• _PAGE EXTRACT_:
+ + + + +
Malik ibn Anas said: To hang writings of Allah's Names upon oneself is permitted for healing and blessing but not for protection against the evil eye [see Abu Hayyan, Tafsir al bahr al-muhit 6:74]. `Abd Allah ibn `Amr used to hang a protective
invocation taught by the Prophet around the necks of his young children. (Abu Dawud and Tirmidhi - hasan)

`A'isha said:

"Whatever is worn after the descent of calamity is not an amulet (laysa min al-tama'im)."... As for seeking cure (istishfa') with the Qur'an whether worn on oneself or not then it is no shirk at all: the

Prophet said:

"Whoever hangs something (upon oneself), he is left to it for protection." Therefore who hangs Qur'an is certainly taken under Allah's protection, and He will not leave him to other than Him. Wearing a ruqya is accepted by: Ibn al-Musayyib, ad-Dahhak, Ja’far as-Sadiq, and Ibn Sirin."

We ask,

 "How did he miss the explanation of Imaam Nawawi in his in al-Majmu' sharh al-muhadhdhab?”.

One may adduce as evidence for their permissibility [amulets (ta'wiz) containing protective or healing words (ruqya, hijab)]

The hadith of `Amr ibn Shu’ayb, from his father, from his grandfather [`Amr ibn al-`As], that the Messenger of Allah (Allah bless him and give him peace) used to teach them for fearful situations the words:

“a’udhu bi kalimatillah al-tammat min ghadabihi wa sharri
`ibadihi wa min hamazat al-shayatina wa an yahdurun’’

{I seek refuge in Allah's perfect words from His wrath, from the evil
of His servants, from the whispered insinuations of devils, and lest they come to me}.

 `Abd Allah ibn `Amr [in Tirmidhi and Abu Dawud: Abd Allah ibn `Umar] used to teach these words to those of his sons who had reached the age of reason, and used to write them and hang them upon those who had not.

The hadith is related in Abu Dawud, Nawawi included it in his Adhkar…. (#264).
+ + + + +
• _TASK TO COMPLETE_:
Which four people does the page extract on amulets name as accepting the wearing of a ruqya?
+ + + + +
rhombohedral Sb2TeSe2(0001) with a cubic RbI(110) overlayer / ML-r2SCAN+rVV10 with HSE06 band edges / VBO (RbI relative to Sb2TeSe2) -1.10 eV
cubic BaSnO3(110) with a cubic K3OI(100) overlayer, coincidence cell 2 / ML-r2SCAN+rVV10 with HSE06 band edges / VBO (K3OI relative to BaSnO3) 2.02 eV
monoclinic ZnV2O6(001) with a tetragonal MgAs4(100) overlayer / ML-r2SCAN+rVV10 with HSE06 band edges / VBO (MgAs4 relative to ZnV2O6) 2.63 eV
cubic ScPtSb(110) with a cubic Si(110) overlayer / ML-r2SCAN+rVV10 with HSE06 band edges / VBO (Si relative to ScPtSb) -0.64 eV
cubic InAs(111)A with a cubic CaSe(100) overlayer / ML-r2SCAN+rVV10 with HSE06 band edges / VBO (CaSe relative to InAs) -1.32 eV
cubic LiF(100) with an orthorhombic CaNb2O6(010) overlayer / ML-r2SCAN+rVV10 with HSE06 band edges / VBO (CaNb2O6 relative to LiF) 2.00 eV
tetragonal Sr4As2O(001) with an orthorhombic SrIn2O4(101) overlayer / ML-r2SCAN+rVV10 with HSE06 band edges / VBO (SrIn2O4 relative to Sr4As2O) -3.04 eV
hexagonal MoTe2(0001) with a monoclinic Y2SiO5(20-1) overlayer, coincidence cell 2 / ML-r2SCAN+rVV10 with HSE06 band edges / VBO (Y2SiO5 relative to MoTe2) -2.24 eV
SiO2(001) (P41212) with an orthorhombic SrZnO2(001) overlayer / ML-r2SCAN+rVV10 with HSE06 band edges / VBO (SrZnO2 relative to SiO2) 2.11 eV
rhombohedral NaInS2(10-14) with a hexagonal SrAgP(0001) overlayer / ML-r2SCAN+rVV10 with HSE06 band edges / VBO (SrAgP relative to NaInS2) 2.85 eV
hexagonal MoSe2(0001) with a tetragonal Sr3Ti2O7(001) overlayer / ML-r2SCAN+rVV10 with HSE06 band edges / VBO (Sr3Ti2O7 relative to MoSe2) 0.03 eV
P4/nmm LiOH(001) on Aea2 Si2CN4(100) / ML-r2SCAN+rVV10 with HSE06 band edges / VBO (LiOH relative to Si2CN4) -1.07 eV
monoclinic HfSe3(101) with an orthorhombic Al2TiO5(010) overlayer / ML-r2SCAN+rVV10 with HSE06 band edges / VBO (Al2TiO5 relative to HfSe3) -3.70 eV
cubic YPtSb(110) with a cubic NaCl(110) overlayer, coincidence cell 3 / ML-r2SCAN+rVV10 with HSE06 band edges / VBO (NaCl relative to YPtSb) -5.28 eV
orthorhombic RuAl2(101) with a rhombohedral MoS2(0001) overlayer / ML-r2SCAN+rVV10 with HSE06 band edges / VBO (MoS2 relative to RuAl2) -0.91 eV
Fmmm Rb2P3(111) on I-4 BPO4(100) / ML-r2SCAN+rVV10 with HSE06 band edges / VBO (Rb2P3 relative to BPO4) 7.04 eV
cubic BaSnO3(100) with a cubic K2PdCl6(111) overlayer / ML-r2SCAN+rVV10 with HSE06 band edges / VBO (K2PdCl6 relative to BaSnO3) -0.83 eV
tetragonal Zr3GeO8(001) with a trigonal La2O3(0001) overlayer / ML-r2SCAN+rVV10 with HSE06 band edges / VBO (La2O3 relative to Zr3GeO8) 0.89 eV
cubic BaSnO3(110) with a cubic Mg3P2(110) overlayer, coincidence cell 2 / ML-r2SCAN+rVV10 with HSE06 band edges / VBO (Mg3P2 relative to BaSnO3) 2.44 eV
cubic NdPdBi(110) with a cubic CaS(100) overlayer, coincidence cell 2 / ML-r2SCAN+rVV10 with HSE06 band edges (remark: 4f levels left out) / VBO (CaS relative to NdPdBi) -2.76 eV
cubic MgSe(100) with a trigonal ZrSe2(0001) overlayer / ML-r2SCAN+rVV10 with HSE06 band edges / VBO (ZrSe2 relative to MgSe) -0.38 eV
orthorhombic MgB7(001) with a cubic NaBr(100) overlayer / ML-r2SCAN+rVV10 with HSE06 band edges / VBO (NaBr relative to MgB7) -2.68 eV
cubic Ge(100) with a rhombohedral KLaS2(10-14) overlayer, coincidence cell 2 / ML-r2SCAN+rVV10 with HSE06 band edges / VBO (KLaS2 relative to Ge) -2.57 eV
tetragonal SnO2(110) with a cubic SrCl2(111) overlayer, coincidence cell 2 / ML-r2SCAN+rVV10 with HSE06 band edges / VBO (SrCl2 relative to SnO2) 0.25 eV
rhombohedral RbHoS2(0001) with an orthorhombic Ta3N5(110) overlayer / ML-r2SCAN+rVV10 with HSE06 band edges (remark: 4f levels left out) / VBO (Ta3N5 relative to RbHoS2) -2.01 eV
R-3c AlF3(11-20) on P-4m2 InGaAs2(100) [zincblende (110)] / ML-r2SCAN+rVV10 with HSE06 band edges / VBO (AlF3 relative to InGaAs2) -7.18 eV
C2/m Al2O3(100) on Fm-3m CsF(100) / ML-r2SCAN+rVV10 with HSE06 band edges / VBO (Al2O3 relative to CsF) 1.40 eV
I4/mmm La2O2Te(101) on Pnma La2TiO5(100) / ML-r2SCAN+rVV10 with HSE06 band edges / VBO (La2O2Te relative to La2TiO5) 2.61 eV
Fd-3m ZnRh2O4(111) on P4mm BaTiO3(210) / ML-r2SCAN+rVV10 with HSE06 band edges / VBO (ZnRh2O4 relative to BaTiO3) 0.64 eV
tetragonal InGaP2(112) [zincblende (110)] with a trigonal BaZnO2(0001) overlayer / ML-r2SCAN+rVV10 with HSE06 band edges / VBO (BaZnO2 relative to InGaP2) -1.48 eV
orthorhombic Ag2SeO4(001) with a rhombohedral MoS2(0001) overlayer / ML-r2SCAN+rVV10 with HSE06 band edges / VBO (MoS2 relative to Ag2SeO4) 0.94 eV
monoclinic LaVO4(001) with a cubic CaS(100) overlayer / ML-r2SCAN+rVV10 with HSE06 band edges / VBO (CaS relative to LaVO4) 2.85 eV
+ + + + +
• _RESPONSE_:
Ibn al-Musayyib, ad-Dahhak, Ja’far as-Sadiq, and Ibn Sirin.